_EXERCISE DIRECTIONS_:
Among the entries below, which lines include the string "values"? Show each one.

(Stored data)
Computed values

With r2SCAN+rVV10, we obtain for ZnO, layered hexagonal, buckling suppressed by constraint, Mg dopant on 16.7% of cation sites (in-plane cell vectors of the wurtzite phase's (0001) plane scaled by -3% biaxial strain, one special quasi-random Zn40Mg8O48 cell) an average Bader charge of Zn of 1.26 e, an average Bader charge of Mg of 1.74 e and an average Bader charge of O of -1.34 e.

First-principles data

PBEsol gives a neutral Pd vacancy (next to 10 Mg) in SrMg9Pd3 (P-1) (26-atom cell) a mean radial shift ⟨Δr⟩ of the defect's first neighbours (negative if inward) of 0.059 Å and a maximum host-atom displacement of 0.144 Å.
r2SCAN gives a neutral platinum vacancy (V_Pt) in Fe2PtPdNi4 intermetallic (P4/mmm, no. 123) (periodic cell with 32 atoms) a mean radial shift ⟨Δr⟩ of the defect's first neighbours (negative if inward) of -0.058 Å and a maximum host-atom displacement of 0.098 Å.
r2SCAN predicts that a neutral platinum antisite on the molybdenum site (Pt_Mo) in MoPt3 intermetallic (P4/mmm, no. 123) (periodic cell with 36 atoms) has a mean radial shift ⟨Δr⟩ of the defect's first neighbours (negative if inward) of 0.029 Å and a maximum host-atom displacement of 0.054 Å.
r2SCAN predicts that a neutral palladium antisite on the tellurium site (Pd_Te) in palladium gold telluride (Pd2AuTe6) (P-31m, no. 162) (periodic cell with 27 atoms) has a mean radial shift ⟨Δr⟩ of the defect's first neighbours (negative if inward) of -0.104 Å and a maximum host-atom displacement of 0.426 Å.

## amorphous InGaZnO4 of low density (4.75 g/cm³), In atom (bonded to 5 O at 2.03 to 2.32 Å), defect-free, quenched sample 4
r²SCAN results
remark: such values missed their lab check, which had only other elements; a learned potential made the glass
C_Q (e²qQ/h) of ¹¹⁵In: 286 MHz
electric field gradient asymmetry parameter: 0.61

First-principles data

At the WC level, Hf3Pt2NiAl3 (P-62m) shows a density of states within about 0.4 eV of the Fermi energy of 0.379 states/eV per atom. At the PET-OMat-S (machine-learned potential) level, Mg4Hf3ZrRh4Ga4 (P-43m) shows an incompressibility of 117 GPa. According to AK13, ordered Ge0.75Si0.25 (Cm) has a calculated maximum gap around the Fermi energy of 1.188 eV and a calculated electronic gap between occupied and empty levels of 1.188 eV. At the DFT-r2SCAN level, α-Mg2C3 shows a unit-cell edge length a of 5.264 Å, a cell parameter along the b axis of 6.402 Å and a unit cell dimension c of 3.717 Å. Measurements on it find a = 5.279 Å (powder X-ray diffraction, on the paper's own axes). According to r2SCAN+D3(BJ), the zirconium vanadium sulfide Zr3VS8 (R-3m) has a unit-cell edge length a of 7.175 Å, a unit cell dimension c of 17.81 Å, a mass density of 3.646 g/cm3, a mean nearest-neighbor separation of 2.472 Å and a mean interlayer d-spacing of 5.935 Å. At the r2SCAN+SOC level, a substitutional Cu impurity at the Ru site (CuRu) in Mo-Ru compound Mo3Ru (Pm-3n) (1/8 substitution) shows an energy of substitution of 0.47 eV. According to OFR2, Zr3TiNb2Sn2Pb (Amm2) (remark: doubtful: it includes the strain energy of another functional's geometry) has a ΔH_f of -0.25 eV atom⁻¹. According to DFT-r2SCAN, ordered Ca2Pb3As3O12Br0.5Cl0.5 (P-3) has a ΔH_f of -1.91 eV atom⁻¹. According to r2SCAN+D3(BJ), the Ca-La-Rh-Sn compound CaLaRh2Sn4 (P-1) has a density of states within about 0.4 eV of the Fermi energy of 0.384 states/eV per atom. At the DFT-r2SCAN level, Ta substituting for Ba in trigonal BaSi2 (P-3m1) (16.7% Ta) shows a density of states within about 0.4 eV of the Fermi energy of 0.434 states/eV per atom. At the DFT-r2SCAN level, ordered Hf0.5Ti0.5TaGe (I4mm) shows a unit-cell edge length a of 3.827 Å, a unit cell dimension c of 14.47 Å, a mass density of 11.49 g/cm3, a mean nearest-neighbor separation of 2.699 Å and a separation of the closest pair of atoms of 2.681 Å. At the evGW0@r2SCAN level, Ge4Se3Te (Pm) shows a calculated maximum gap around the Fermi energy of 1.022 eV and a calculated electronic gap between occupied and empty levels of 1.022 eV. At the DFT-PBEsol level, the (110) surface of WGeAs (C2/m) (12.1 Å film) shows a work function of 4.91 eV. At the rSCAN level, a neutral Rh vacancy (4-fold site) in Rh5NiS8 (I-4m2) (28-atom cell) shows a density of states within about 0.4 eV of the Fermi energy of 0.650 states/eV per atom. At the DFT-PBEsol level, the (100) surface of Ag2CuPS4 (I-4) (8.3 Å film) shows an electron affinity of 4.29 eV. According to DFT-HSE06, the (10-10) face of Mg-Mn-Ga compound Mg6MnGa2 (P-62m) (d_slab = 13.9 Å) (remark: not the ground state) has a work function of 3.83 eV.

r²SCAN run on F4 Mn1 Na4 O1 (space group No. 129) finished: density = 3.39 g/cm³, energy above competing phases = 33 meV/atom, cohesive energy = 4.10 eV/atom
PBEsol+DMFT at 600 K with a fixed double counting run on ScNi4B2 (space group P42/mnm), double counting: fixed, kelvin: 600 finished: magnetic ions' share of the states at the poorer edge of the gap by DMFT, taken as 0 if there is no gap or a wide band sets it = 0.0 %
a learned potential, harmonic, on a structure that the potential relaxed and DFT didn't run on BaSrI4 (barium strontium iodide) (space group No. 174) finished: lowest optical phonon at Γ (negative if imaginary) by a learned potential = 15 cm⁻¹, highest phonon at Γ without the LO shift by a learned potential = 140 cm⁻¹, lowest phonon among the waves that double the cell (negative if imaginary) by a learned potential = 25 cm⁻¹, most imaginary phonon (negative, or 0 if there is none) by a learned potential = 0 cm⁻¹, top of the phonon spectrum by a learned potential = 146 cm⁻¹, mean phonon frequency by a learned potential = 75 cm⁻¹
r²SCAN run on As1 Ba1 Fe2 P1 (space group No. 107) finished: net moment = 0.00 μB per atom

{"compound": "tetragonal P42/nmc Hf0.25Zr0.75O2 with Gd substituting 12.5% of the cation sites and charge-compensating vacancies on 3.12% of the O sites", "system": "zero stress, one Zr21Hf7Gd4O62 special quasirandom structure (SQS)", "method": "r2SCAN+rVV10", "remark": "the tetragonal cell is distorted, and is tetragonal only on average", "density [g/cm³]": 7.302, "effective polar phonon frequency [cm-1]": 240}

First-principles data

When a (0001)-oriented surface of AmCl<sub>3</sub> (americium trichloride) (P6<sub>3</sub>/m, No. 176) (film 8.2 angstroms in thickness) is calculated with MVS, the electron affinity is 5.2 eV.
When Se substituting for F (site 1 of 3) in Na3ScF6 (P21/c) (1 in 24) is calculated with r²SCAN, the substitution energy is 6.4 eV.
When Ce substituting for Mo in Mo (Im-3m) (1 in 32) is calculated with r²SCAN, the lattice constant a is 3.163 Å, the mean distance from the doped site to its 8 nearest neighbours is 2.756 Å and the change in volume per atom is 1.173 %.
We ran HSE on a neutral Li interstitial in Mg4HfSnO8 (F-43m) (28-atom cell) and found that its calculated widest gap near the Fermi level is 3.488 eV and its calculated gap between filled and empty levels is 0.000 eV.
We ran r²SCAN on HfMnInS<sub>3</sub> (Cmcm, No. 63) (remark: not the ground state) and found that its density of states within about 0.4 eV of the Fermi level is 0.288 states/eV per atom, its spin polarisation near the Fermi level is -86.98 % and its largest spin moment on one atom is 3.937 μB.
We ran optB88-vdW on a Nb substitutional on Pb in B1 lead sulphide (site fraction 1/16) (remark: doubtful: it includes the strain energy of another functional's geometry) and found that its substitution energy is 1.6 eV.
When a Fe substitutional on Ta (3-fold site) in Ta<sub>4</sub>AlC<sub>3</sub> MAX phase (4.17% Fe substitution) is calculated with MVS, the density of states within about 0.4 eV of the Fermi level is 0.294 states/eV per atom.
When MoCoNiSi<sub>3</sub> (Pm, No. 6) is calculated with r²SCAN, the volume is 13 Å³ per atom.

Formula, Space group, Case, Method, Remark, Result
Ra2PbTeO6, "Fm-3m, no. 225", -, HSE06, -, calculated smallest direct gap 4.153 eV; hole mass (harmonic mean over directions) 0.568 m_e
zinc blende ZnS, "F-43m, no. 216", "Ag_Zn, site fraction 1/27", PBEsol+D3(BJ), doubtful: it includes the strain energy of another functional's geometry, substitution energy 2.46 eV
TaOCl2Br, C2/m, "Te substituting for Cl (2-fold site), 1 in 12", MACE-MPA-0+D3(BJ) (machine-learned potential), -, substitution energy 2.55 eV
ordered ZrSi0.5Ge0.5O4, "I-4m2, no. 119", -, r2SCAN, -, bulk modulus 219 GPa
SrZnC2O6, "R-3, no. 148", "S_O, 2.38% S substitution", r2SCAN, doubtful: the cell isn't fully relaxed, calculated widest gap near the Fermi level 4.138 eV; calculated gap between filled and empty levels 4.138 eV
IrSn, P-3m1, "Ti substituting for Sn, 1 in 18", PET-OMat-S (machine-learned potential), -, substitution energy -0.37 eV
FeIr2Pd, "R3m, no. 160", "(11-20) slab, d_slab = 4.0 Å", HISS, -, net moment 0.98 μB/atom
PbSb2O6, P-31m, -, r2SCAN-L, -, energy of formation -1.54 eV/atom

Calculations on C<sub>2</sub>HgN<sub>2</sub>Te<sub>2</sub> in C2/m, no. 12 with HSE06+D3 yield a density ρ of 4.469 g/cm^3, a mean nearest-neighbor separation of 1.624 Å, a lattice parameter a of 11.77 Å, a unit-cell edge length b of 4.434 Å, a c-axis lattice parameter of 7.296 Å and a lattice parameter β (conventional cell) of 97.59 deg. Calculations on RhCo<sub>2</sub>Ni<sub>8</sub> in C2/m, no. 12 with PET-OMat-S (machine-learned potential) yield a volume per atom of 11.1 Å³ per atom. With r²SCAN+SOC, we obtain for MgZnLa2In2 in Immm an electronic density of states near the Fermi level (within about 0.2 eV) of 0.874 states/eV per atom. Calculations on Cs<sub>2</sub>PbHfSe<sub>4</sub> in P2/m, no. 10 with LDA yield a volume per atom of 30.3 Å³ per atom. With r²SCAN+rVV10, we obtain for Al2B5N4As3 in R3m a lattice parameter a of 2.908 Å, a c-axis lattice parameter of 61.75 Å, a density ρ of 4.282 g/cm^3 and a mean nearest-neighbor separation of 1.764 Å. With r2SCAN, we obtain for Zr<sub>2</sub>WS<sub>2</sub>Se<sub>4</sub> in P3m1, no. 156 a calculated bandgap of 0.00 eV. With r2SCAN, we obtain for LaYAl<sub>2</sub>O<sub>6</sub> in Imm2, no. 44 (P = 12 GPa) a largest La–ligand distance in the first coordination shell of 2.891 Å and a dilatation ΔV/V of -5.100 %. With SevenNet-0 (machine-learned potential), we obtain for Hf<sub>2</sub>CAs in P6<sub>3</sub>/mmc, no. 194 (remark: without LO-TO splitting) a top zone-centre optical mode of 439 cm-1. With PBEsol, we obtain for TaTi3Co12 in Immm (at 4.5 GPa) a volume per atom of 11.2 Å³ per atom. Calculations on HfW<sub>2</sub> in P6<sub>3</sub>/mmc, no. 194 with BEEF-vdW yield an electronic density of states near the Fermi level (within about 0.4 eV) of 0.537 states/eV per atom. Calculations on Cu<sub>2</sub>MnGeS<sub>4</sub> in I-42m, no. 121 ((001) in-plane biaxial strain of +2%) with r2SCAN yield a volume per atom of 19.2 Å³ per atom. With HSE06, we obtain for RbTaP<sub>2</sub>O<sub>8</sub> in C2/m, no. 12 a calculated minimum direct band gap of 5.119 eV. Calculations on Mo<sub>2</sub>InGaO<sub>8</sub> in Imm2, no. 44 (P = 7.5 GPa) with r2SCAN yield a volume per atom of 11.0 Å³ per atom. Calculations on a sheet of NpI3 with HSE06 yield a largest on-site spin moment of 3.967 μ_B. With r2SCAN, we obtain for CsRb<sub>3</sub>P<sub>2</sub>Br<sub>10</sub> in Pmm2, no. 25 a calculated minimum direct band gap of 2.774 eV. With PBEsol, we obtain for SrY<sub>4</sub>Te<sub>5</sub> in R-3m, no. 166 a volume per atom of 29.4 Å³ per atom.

_SOLUTION TO THIS PROBLEM_:
Computed values
remark: such values missed their lab check, which had only other elements; a learned potential made the glass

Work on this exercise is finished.